I was so resentful toward my parents. Why did they have to spoil everything?! Why couldn’t they just stay happily married?! After the anger came the “I could have done something to keep them together” and “why didn’t I behave better?” The blame game was endless. I became a bitter, cynical young woman who looked for security and love in men. I couldn’t not have a boyfriend! Obviously, nothing lasted, and every relationship just chipped away at my heart and soul until there was nothing left to take away. I had reached rock bottom.

At the right time, our faithful Savior came to my rescue.

He shall cover you with His feathers, and under His wings you shall take refuge; His truth shall be your shield and buckler. -Psalms 91:4

I was so exhausted of being angry.

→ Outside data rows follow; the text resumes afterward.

Within PET-OMat-S (machine-learned potential), LaCuC2 (Amm2) is found to have a shear modulus (VRH average) of 58.20 GPa, a polycrystalline Young's modulus (Hill) of 150.8 GPa, a Poisson's ratio (Hill) of 0.296, a longitudinal sound velocity v_l (polycrystalline) of 5.554 km s⁻¹, a polycrystalline shear wave velocity of 2.992 km s⁻¹ and a Debye temperature (elastic) of 408.2 K. Zr3MoS4Se2Te2 (P1) was studied in MS0 (remark: doubtful: it includes the strain energy of another functional's geometry), where its energy relative to the composition-weighted average of Mo2S2SeTe and Zr2S2SeTe in their Cm forms equals 56.43 meV per atom. Within sX-LDA, Mg3CdO4 (Pmm2) is found to have a calculated energy gap of 2.4 eV. Within r2SCAN meta-GGA, RbK4AuP2 (R-3m) is found to have a volume per atom of 31 Å^3/atom.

First-principles data

According to rev-vdW-DF2, atomic H adsorbed on Al/Ni-terminated NiAl(110) precovered with 8.5 Cl per nm² (0.94 nm² cell) has a nearest surface Ni distance from adsorbate H of 1.62 Å and a nearest surface Al distance from adsorbate H of 1.90 Å.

Simulation summary

MnAs2S4 in C2/c by r2SCAN+rVV10 -> highest magnetic moment on any atom 4.08 μB, μ_0M_s 0.00 T, E(lowest non-FM order) − E(FM) -146 meV per magnetic atom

compound  case  theory  work function φ [eV]
NbMoS4  sheet, +1.5% uniaxial strain in its plane, at right angles to a shortest lattice vector  PW91  6.1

DFT results

Compound  Symmetry  Functional  Result
poitevinite (CuSO4·H2O)  -  r2SCAN and HSE06  electronic dielectric constant 2.75; ε_ionic 3.26; refr. index 1.66; double refraction 0.089; sub-gap reflectivity R 0.061; electronic polarizability αe 7.80 Å³ per formula unit
La2OS2  Pnma, no. 62  DFT-r2SCAN  mean longitudinal optical phonon energy 41 meV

First-principles data

HgGaSbTe (#160), plane: (0 0 1), along: 1 0 0
functional: r2SCAN+rVV10
ideal shear strength: 2.0 GPa
shear strain at the peak stress: 18 %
Simulation summary

Within HISS, a neutral S antisite on the Bi site (SBi) (3-fold site) in a sheet of Bi2Sb2S3Se3 (calculated in a cell of 30 atoms) (remark: doubtful) is found to have a VBM depth below vacuum of 6.4 eV.
A neutral N monovacancy (v_N) (site 1 of 2) in Sr3VN3 (Cmcm) (calculated in a cell of 28 atoms) was studied in r2SCAN meta-GGA, where its net spin magnetization integrated over the cell equals 1 μ_B.
La3Ag3Zn8 (C2/m) was studied in r2SCAN meta-GGA, where its average DOS within approximately ±0.4 eV of the Fermi level equals 0.536 states/eV per atom.
MnPtF6 (10-10) (R-3) (film thickness 4.5 Å) was studied in HSE06 hybrid DFT (remark: not the ground state; doubtful: it includes the strain energy of another functional's geometry), where its surface formation energy equals 0.5 J/m^2.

At the r2SCAN+rVV10 level, C8H16CuN8Pt (P-1) shows a conduction-band effective mass of 27.00 m_e.

At the DFT (r2SCAN) level, CaTi2IrO8 (Cmmm) shows a conduction-band effective mass of 2.40 m_e.

At the DFT (r2SCAN) level, Cs2RbCd2F7 (I4/mmm) shows a conduction-band effective mass of 0.50 m_e.

According to DFT (r2SCAN), Ca5SiO4(AsO4)2 (P2_12_12_1) has a conduction-band effective mass of 0.54 m_e.

At the DFT (r2SCAN) level, KEuP3O9 (P-6c2) shows a conduction-band effective mass of 0.53 m_e.

According to DFT (r2SCAN), CuAu-type InGaP2 has a conduction-band effective mass of 0.12 m_e. As measured, InGaP2 (alloy, F-43m) has an electron mass of 0.092 m_e (film, optically detected cyclotron resonance).

According to DFT (r2SCAN), Li2Nb2SeS3 (P3m1) has a conduction-band effective mass of 0.63 m_e.

At the r2SCAN+rVV10 level, CsLuGeSe3 (P2_1/m) shows a conduction-band effective mass of 0.43 m_e.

First-principles data

Calculations on a Zn atom (bonded to 4 O at 1.93 to 2.03 Å) (the higher in coupling of 2 such) in a-InGaZnO₄ (defect-free, quenched sample 8) with r²SCAN (remark: such values missed their lab check; a learned potential made the glass) yield a quadrupole coupling C_Q of ⁶⁷Zn of 16.7 MHz and a field-gradient asymmetry η of 0.39.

r²SCAN predicts that an O atom (bonded to 2 Ga and 1 Zn at 1.80 to 1.92 Å) in non-crystalline InGaZnO$_{4}$ (pristine, quenched model 8) (remark: such values missed their lab check; a learned potential made the glass) has a ¹⁷O C_Q of 4.37 MHz and a η (EFG) of 0.60.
Calculated properties

compound  symmetry  functional  result
SnSbSe3  R3m  r2SCAN+rVV10  states at Fermi level with spin-orbit coupling 0.57 per eV per atom
Ta5MnRu4  P4/mmm  r²SCAN  states at Fermi level with spin-orbit coupling 0.78 per eV per atom; cohesive energy with spin-orbit coupling 6.84 eV/atom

I needed God’s patience and love to heal the misery and brokenness of my childhood.

Here is how God helped me get over my parents’ divorce:

Empathy

The divorce hurt my parents just as much as it hurt me. I was so caught up in my own pain that I forgot my parents were also hurting. Maybe their pain was greater than mine. The Lord opened my heart and showed me a whole new dimension – everything is not always about you. Other people are in pain too. I realized how selfish and self-absorbed I had been. It was such a humbling experience, for only through humility can we hear God.

Therefore humble yourselves under the mighty hand of God, that He may exalt you in due time, casting all your care upon Him, for He cares for you. –1 Peter 5:6-7

Letting go

The past was excess baggage dragging me down. I carried the weight of my parents’ divorce for more than ten years! And mind you, time didn’t heal anything; it made the load a whole lot heavier. I know letting go is hard, but no one is asking you to do it alone. What is our Heavenly Father there for?

Come to Me, all you who labor and are heavy laden, and I will give you rest. Take My yoke upon you and learn from Me, for I am gentle and lowly in heart, and you will find rest for your souls. For My yoke is easy and My burden is light. -Matthew 11:28-30

When I finally accepted that I couldn’t change my past, I found freedom.

Everyone deserves a second chance

Do not remember the former things, nor consider the things of old. Behold, I will do a new thing, Now it shall spring forth. -Isaiah 43:18-19.

We all make mistakes we wish we could undo or completely erase. Does God keep punishing us for our sins? Does He keep reminding us and throwing it in our face? No, “for God did not send His Son into the world to condemn the world, but that the world through Him might be saved” (John 3:17). Forgive your parents as the Lord forgives you. Show them mercy as our Father shows us mercy. I know its easier said than done, but the Holy Spirit is with you and He will give you strength! 

Don't judge someone because they sin differently than you.

We tend to sit on our high horses and criticize our parents, especially when we're teenagers. Although I've never been married, I had a long list of “if my dad had done this and my mom done that, then that this divorce would never have happened.” I became judgmental and critical of my parents. I was so caught up in playing the victim, I couldn’t see my own flaw (Matthew 7:4). Remember the woman who committed adultery and everyone wanted to stone her to death (John 8:1-11)? I love how Jesus responded, “All right, but let the one who has never sinned throw the first stone!” Divorce is not right, but that business is between God and your parents. Instead, pray for them.

The road to forgiveness is a long and challenging journey, but you are not alone. I was blessed to have a wise and godly friend who helped me through the years of pain and hurt. But please, carefully choose who you confide in because not all advice is good advice.

Despite the situation, I have grown close to both my parents, and they have become my best friends. I never ever imagined I could have such a relationship with them. Our God loves us, and He is faithful. Listen and be obedient to Him as He guides your heart out of the pain of divorce. The Lord is changing and healing your heart one day at a time.